CVSE improvements and speed data-collection system to be installed on Highway 5 North

Mar 7, 2024 | 10:24 AM

KAMLOOPS — Safety improvements are slated for a section of Highway 5 North in 2024.

In a news release issued Thursday (March 7), B.C.’s Ministry of Transportation and Infrastructure announced $2.2 million in funding will go toward a Commercial Vehicle and Safety Enforcement (CVSE) pullout on Highway 5 around 12 kilometres south of Barriere. Construction is set to begin this spring and scheduled to be complete by this fall.

The funding comes as municipal leaders in the North Thompson have called for improvements on the Highway 5 North corridor following multiple fatal accidents in 2023.

Barriere Mayor Ward Stamer applauded the funding but noted there is a ton more work to be done to improve safety.

“Some of the initiatives we are looking at, even some of the ones that we have had this year that have been positive, whether it is a reduction in the speed zone in Fish Trap which is only for the winter time,” said Stamer. “Sure those are ways of slowing the traffic down but there are still some fundamental infrastructure needs, including a lot of rock scaling, moving the road, widening the road. Sure additional passing lanes are great but there is a lot of other improvements that are needed on the highway as well”

Additionally, the ministry states a new average-speed data-collection system will be launched between Kamloops and Avola. Speed data will be collected with cameras that will calculate the average speed of vehicles travelling between two distant points along Highway 5 North.

The ministry says the system will provide accurate information about vehicle speeds along the highway and help inform future decisions to further improve safety. The cameras will be used only for data gathering and not speed enforcement, which is the responsibility of police.

The cameras are set to be installed in spring 2024.

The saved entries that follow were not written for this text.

DFT results

monoclinic B₃SeS₂ [C2/m] | DFT-HSE06 | volume 16.9 Å³/atom
monoclinic KLiMnAs₂O₆ [P2₁] | r2SCANh | formation energy -1.77 eV/atom
tetragonal Sr₄Cu₂MgTe₂Se₂F₄ [P-4m2] | derived from a search for surface states (r2SCAN) (remark: may differ on a face or cut of like energy) | share of the crystal's semilocal gap that the face keeps 95 %
triclinic Sc₆V₂₄C₂₅ [P1] | DFT-r2SCAN | magnetic moment 0.00 μB/atom
Al2VO4 [P4122], (110) surface | r2SCAN+U | ionization potential 3.82 eV
monoclinic YBi₂₂MoAs₈Te₂₄ [Cm] | r2SCAN+rVV10 | density 7.55 g/cm³ | energy above competing phases 108 meV/atom | cohesive energy 2.87 eV/atom
monoclinic Nb₇Ir₂₂Zn₇ [C2/m], (001) surface | PET-MAD, on structures that it relaxed and DFT didn't (remark: on (001), nearest to Zn) | barrier to splitting gaseous H2 by a learned potential, which relaxed the structures 0.86 eV | transition-state energy for splitting H2 by a learned potential, which relaxed the structures 0.86 eV
monoclinic PdRuSi₂Te₂ [P2₁/c] | r2SCAN+rVV10 | calculated band gap 0.00 eV
monoclinic W₃SeS₅ [Cm] | HSE06+D3 | volume 17.1 Å³/atom
hexagonal LuNb₃O₆ [P-62m], He in an interstitial position | DFT-r2SCAN | change of the cell's net moment with one He atom added 0.00 μB
triclinic (H₃O)PbFe₅(HSO₄)₆(SO₄)₆ [P1] | r2SCAN+U+rVV10 | shear modulus 19 GPa | Young's modulus 45 GPa
Be2SnSiN4 [Pc] | DFT-r2SCAN | shear modulus 131 GPa | Young's modulus 323 GPa
trigonal Li₅Ta₂₄Se₄₉ [P3m1], scheme: MBD-FI, parts: layers | HSE06+TS (on r2SCAN+rVV10's structures, with its gain from restacking) (remark: unreliable with an alkali metal) | exfoliation energy in HSE06+TS 20.9 meV/Å²
Lu2TaAlC2 [P63/mmc] | DFT-r2SCAN | density 10.05 g/cm³ | energy above competing phases 60 meV/atom | cohesive energy 6.52 eV/atom | states at Fermi level 0.36 per eV per atom
SiSe2 [Pna21] | DFT-r2SCAN | magnetic moment 0.00 μB/atom
monoclinic RbCa₃FeTa₃O₁₃ [P2₁] | DFT-r2SCAN | formation energy -2.96 eV/atom
tetragonal CuBe₂AlTe₄ [I-42m], H in an interstitial position | the study of a defect (r2SCAN, against HSE06's band edges) | defect's formation energy in mid-gap, under the growth that favours it 1.50 eV
Cu2Mg2PH4Cl7 [Pc] | DFT-r2SCAN | calculated band gap 2.66 eV
monoclinic Sr₁₁Ta₃O₁₈ [C2/c] | r2SCANh | largest atomic moment 0.29 μB | magnetisation 0.00 T | lead of parallel spins over the best other order -3 meV per magnetic atom
triclinic Cs₆Pb₅InBr₁₈ [P-1], (100) surface | r2SCAN+rVV10 (remark: perhaps lowered by a distortion) | surface energy 0.26 J/m2
Cs6Ta5NbBrF35 [P1] | derived from HSE06, and from the study of self-trapping (r2SCAN+rVV10, with the carrier's self-interaction removed) | calculated band gap less the depth of the self-trapped hole's level 1.36 eV
monoclinic Ba₄MgAu₅ [P2₁/m] | DFT-r2SCAN | formation energy -0.73 eV/atom
BiVO4 [P213] | DFT-r2SCAN | density 6.26 g/cm³ | cohesive energy 5.16 eV/atom [experimental value: BiVO4 (pucherite, Pbcn): density = 6.69 g/cm³]
triclinic FeNi₇N [P1] | DFT-r2SCAN (remark: the magnetic order is undecided) | largest atomic moment 3.20 μB | magnetisation 0.00 T | size of the spin polarisation at Fermi level 0.00 % | lead of parallel spins over the best other order -1 meV per magnetic atom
Within r2SCAN, the (201) tetragonal Pt$_7$Ta surface in P4/mmm is found to have an E$_{surf}$ of 1.84 J/m². Within r2SCAN, orthorhombic Al$_9$Cu$_5$Fe$_{15}$ in Cmmm is found to have a ρ$_{calc}$ of 6.50 g/cm^3, a formation energy with respect to competing phases of 76 meV atom⁻¹, an E$_{coh}$ of 4.34 eV per atom and a density of states at the Fermi level of 0.46 per eV per atom.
First-principles data

r²SCAN gives SnScF7 in Imma, #74 (remark: the crystal is unstable) an energy cost of F2 loss of 5.34 eV per molecule.

r2SCAN+U gives AlMnF7 in Pmmn, #59 (remark: the crystal is unstable) an energy cost of F2 loss of 1.72 eV per molecule.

Calculated properties

Crystal & Symmetry & Case & Functional & Remark & Result & measured \\
\hline
tetragonal MgHfN2 & I-42d, No. 122 & - & PBEsol & without LO-TO splitting & highest zone-center phonon 745 cm-1 & - \\
Pb2Sn2SeTe3 & R3m & +1% biaxial strain in the (0001) plane & r2SCAN+SOC & - & volume 32.9 Å³/atom & - \\
trigonal LiIrSe2 & P-3m1, No. 164 & - & PET-OMat-S (machine-learned potential) & without LO-TO splitting & highest zone-center phonon 292 cm-1 & - \\
tetragonal Ag2CdGeS4 & I-42m, No. 121 & - & PBEsol & - & calculated band gap 0.42 eV & Ag2CdGeS4 (Pna21): band gap 2.32 eV (UV/vis/NIR diffuse reflectance) \\
Ba3Mg2Cu2As4 & P-3m1 & - & TASK & - & hole mass (harmonic mean over directions) 0.196 m_e & - \\
rhombohedral Pt3O8 & R-3, No. 148 & - & r2SCAN-L & - & density of states within about 0.4 eV of the Fermi level 0.659 states/eV per atom & - \\
trigonal Na2HfAs2 & P-3m1, No. 164 & - & PET-OMat-S (machine-learned potential) & without LO-TO splitting & highest zone-center phonon 208 cm-1 & - \\
trigonal Sn2TiS3Se3 & P3m1, No. 156 & - & rVV10 & doubtful: the gap is so narrow that the bands may be inverted & electron effective mass 0.59 m_e & - \\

DFT results

rev-vdW-DF2 predicts that Si/Ti-terminated Ti5Si3(0001) with adsorbed TiF4 (remark: this method missed its lab check on binding energies; the program warned about an electronic state) has a harmonic free energy of adsorption at 10 Pa (200 °C) of -1.13 eV, a harmonic free energy of adsorption at 10 Pa (300 °C) of -0.87 eV and a harmonic free energy of adsorption at 10 Pa (400 °C) of -0.61 eV. rev-vdW-DF2 predicts that Co(acac)3 adsorbed on Co/Si-terminated CoSi(100) (acac: acetylacetonate) (remark: this method missed its lab check on binding energies) has a harmonic free energy of adsorption at 10 Pa (200 °C) of -0.51 eV, a harmonic free energy of adsorption at 10 Pa (300 °C) of -0.15 eV and a harmonic free energy of adsorption at 10 Pa (400 °C) of 0.20 eV.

First-principles data

formula, system, theory, remark, initial-state Ga 1s core-level binding energy shift relative to the Ga average in the defect-free film [eV], "initial-state contribution to the Ga 1s binding energy shift, referenced to the same atom with no defect present [eV]"
amorphous InGaZnO4 with a low mass density of 5.53 g cm⁻³, "Ga atom (bonded to 4 O; 2.48 Å from the defect) at an O vacancy (charge 0; the missing O was bonded to 1 In and 2 Ga; nearest metals Ga at 1.6 Å, In at 1.7 Å, Ga at 2.5 Å, Zn at 3.0 Å and Ga at 3.5 Å)", DFT (r2SCAN), not checked against measurements; a learned potential made the glass; with the core hole its sign may differ, 0.14, 0.21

Computed values

ScPd5In4 [P4/mmm]
functional: r2SCAN-L
N(E) within ~0.4 eV of E_F: 0.396 states/eV per atom

Mg2Pd2In3 [C2/m, monoclinic]
functional: r²SCAN
cell volume per atom: 20.3 Å^3/atom

BaPdInGa [R3m], (11-20) surface, 8.9 Å film
functional: SevenNet-l3i5 (machine-learned potential)
surface energy γ: 0.51 J m⁻²

Mg3Y3PtSi2 [P-62m, hexagonal], (10-10) surface, 6.2 Å thin film
functional: LDA
remark: doubtful: it includes the strain energy of another functional's geometry
surface energy γ: 1.56 J m⁻²

V2MoMn [F-43m, cubic], (1 1 0) surface, 6.2 Å thin film
functional: WC
remark: doubtful: it includes the strain energy of another functional's geometry
surface energy γ: 3.31 J m⁻²

Mn2Fe5Al [I4/mmm, tetragonal], (1 0 0) surface, 7.7 Å thin film
functional: HSE
N(E) within ~0.2 eV of E_F: 0.319 states/eV per atom
spin polarisation of the electronic states near the Fermi level: -20.05 %
maximum local spin moment: 3.732 μB

scheelite-type cesium pertechnetate [I4_1/a, tetragonal], (0 0 1) surface, 10.4 Å thin film
functional: HLE16
electron affinity: 5.63 eV

Ti2GaSi3 [Amm2, orthorhombic]
functional: GGA-PBEsol
N(E) within ~0.2 eV of E_F: 0.330 states/eV per atom

WNi2 [P6/mmm, hexagonal]
functional: BEEF-vdW
enthalpy of formation: -0.01 eV/atom

barium nickel fluoride [Cmc2_1, orthorhombic]
functional: HSE
maximum local spin moment: 1.798 μB
measured: ordered moment 1.96 μB (for Ni, 4.2 K, powder neutron diffraction)

TaNi6Cu5 [P2/m, monoclinic], neutral V_Cu defect (next to 3 Cu, 8 Ni and 1 Ta), 24-atom cell, μ_i = μ_i(pure element)
functional: GGA-PBEsol
ΔE_f: 1.85 eV

La2PtAl3 [R-3m, rhombohedral], Sn_Al defect, substituted fraction x = 1/12
functional: HSE
substitutional energy: -0.09 eV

Calculated properties

crystal  symmetry  case  functional  remark  result
intermetallic NbIn  I4/mmm  Tl dopant on an In site (Tl_In), 1 in 12  r2SCAN+SOC  doubtful: it includes the strain energy of another functional's geometry  substitution energy E_sub 0.5 eV
intermetallic Mg2Hf2Ti  I4/mmm  neutral Hf monovacancy (V_Hf), 25-atom cell  PBEsol+DMFT  -  long-time d-shell moment in the paramagnet (maximum over sites) 0.126 μB; max. d-shell μ_inst 1.633 μB
PbSnSe2  R3m  sheet, 3 layers  HSE06 hybrid DFT  doubtful  work function 5.6 eV
cobalt thallium indium oxide (Co3TlInO8)  Cm  -  OFR2  doubtful: it includes the strain energy of another functional's geometry  ΔH_mix relative to Co3In2O8 (C2/m) and Co3Tl2O8 (C2/m) 5.145 meV per atom
tungsten nickel silicide (WNiSi)  Pnma  -  SevenNet-l3i5 (machine-learned potential)  -  heat of formation -0.4 eV atom⁻¹
intermetallic Ti2Ga  I4/mmm  Zr dopant on a Ti site (Zr_Ti), 1 in 18  r2SCAN+SOC  -  density of states within about 0.4 eV of the Fermi energy 0.662 states/eV per atom
intermetallic AgAl4  C2/m  Si dopant on an Al site (Si_Al), 1 in 24  r2SCAN+rVV10+SOC  -  density of states within about 0.4 eV of the Fermi energy 0.341 states/eV per atom
BaAg2AlSe4  I222  neutral Ag-on-Al antisite, 32-atom cell, from the pure elements  SCAN+rVV10  doubtful: it includes the strain energy of another functional's geometry  formation energy 3.8 eV
SiSe2  P-4m2  ultrathin sheet, 3 layers  r2SCAN+D3(BJ)  -  energy of cleavage 0.3 J/m^2
Rh4Co  C2/m  (100) surface, 11.4 Å film  DFT (PBEsol)  -  magnetic moment 0.4 μ_B/atom
zirconium titanium nitride (Zr4TiN5)  I4/m  (110) facet, 20.1 Å film  DFT (PBEsol)  -  density of states within about 0.2 eV of the Fermi energy 0.406 states/eV per atom
GaAl4N2P3  I-4m2  -  r2SCAN+D3(BJ)  -  heat of formation -0.8 eV atom⁻¹
Chevrel phase CaMo6S8  -  P dopant on a S site (P_S) (next to 1 Ca and 3 Mo), 1 in 16  r2SCAN meta-GGA  -  density of states within about 0.4 eV of the Fermi energy 0.504 states/eV per atom
zirconium titanium nitride (ZrTiN)  C2/m  neutral interstitial N (N_i), 36-atom cell, from the pure elements  r2SCAN meta-GGA  -  formation energy -3.8 eV
Zr8OsRu  P-1  -  BEEF-vdW  -  density of states within about 0.4 eV of the Fermi energy 1.111 states/eV per atom; ΔH_mix relative to Zr4Ru (I4/m) and Zr4Os (I4/m) -0.892 meV per atom
tin germanide (Sn5Ge9)  Imm2  -  HSE06 hybrid DFT  -  density of states within about 0.4 eV of the Fermi energy 0.048 states/eV per atom
Zr3TiN4  Cmmm  neutral N vacancy (next to 1 Ti and 5 Zr), 32-atom cell  r2SCAN meta-GGA  -  density of states within about 0.4 eV of the Fermi energy 0.368 states/eV per atom
CoPt4  I4/mmm  Fe substituting for Co, 1 in 5  r2SCAN meta-GGA  -  length of lattice vector a 2.727 Å; c 19.62 Å; average bond length at the dopant site (12 nearest neighbors) 2.672 Å; relative change in volume per atom 0.415 %
Al2B2P3Sb(11-20) surface  R3m  9.1 Å film  r2SCAN meta-GGA  -  EA 4.6 eV
titanium tungsten germanide (Ti2WGe2)  P4/mbm  Zr dopant on a Ti site (Zr_Ti), 1 in 12  DFT (PBEsol)  -  density of states within about 0.4 eV of the Fermi energy 0.440 states/eV per atom
intermetallic Pd2NiAu(10-10) surface  R-3m  4.8 Å film  r2SCAN meta-GGA  -  work function 5.1 eV
Ba2MnB2O6  C2/m  -  PET-OMat-S (machine-learned potential)  not the ground state; without LO-TO splitting  highest optical phonon frequency at Γ 1177 1/cm
NaO  P63/mmc  neutral Cu interstitial, 32-atom cell, O-rich  MS-B86bl  doubtful: it includes the strain energy of another functional's geometry  formation energy 2.7 eV
Zn2PBr  I-42d  Si dopant on a P site (Si_P), 1 in 10  r2SCAN+D3(BJ)  -  total spin moment ms of the cell 1 μB; maximum local spin moment 0.163 μB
Computed values

formula & symmetry & case & theory & remark & result \\
\hline
TiTaRu$_2$Ga$_4$ & P4mm & - & PET-OMat-S (machine-learned potential) & - & second-order elastic constant C$_{44}$ 21.72 GPa; Poisson's ratio (Voigt–Reuss–Hill average) 0.352; longitudinal wave speed c$_L$ in a polycrystal 4.223 km/s; polycrystalline transverse sound velocity 2.018 km/s; Debye temperature derived from elastic moduli 267.8 K \\
Ta$_3$V$_3$N$_{10}$ & Amm2 & (001) in-plane biaxial strain of +1%, no out-of-plane cell relaxation & TM & doubtful & effective mass of electrons 0.72 mₑ \\
Cs2KRbMg2Cd2Sb4 & Fmm2 & - & PBEsol & - & V/N 34.0 Å³ per atom \\
NbWSe2Te2 & P3m1 & +0.5% biaxial strain in the (0001) plane & r2SCAN+rVV10 & - & V/N 24.2 Å³ per atom \\
ordered SrSe$_{0.25}$Te$_{0.75}$ & Cmmm & uniaxial strain ∥ [100]: -2.4% & PBEsol & - & V/N 34.1 Å³ per atom \\
Ca$_3$NiMnO$_6$ & R$\bar{3}$c & -2.4% equibiaxial strain in (11$\bar{2}$0) & PBEsol+U & not the ground state & net spin moment 0.45 Bohr magnetons per atom \\
CsLaCdTe$_3$ & Cmcm & uniaxial strain ∥ [100]: +0.75% & HSE06 & - & calculated E$_{gap}$ 2.50 eV \\
Pb$_5$SnZnSe$_7$ & R3m & uniaxial strain ∥ [0001]: +1% & BEEF-vdW & - & calculated E$_g$ (direct) 0.798 eV \\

{"compound": "beta-Si3N4", "space_group": "P63/m", "system": "vacancy of N next to interstitial H, charge -1, spin 1/2, on the N site with 3 Si at a mean 1.74 Å, about C1 symmetry, nucleus: Si with 1 H at 1.58 Å and 3 N at 1.74 to 1.77 Å, with the most spin", "method": "DD-PBE0 on HSE06 geometries", "remark": "this charge is never the stable one", "local spin population from Voronoi analysis [electrons]": 0.294}
{"compound": "monoclinic HfO₂", "space_group": "P2₁/c", "system": "W in an interstitial position (Wᵢ), charge -1, spin 1/2, about C1 symmetry, nucleus: Hf with 7 O at 2.04 to 2.23 Å, 5.24 Å from the atom with the most spin", "method": "PBEsol on HSE06 geometries", "local spin population from Voronoi analysis [electrons]": 0.012}
{"compound": "Si", "system": "Al-Pt pair (Al(Si)–Pt(Si)), charge 0, spin 1/2, about C1 symmetry, nucleus: Si with 4 Si at 2.34 to 2.35 Å, 6.12 Å from the atom with the most spin, mean of 2 alike", "method": "r2SCAN on HSE06 geometries", "local spin population from Voronoi analysis [electrons]": 0.036}
{"compound": "4H-SiC", "system": "vacancy on the C sublattice (V(C)), 4H polytype, charge +1, spin 1/2, on the quasi-cubic site of C, about Cs symmetry, nucleus: Si with 3 C at 1.85 to 1.90 Å, with the most spin", "method": "r2SCAN on HSE06 geometries", "local spin population from Voronoi analysis [electrons]": 0.192}
{"compound": "α-quartz SiO2", "space_group": "P3221", "system": "B on Si's site, charge 0, spin 1/2, about C1 symmetry, nucleus: Si with 4 O at 1.60 to 1.66 Å, 1.66 Å from the atom with the most spin", "method": "PBEsol on HSE06 geometries", "local spin population from Voronoi analysis [electrons]": -0.004}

r2SCAN+rVV10 predicts that Fe2ScSbS5 in P-1 has a magnetization M of 0.03 μB/atom.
We ran r2SCAN on Sr3PdSb2 (Pnma) and found that its net spin moment is 0.00 μ_B/atom.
Calculated properties

With PET-OMAD-S (machine-learned potential), we obtain for ZnCd2SeTe2 [No. 44] a heat of formation of -0.44 eV per atom.

With MACE-MPA-0+D3(BJ) (machine-learned potential), we obtain for ordered CuScSe0.5S0.5Te [No. 5] a heat of formation of -0.93 eV per atom.

With r²SCAN, we obtain for HgZn4Se4Te [Imm2] a heat of formation of -0.67 eV per atom.

With PBEsol, we obtain for Bi2Sr2O7 [No. 74] a heat of formation of -1.77 eV per atom.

“They have electronic logs now, there is speed-limiters that are going to be mandatory by, I think, the end of April. I don’t know how many trucks that will affect, I’m not sure,” added Stamer. “They are going to be able to look at where traffic is able to flow freely, where they got balled up. So I’m totally on board with getting more data, but that also includes mandatory dashcams, we are still waiting for that, everybody supported that at UBCM, all the municipality in BC supported our initiative. We are still waiting for the Minister to make that happen.”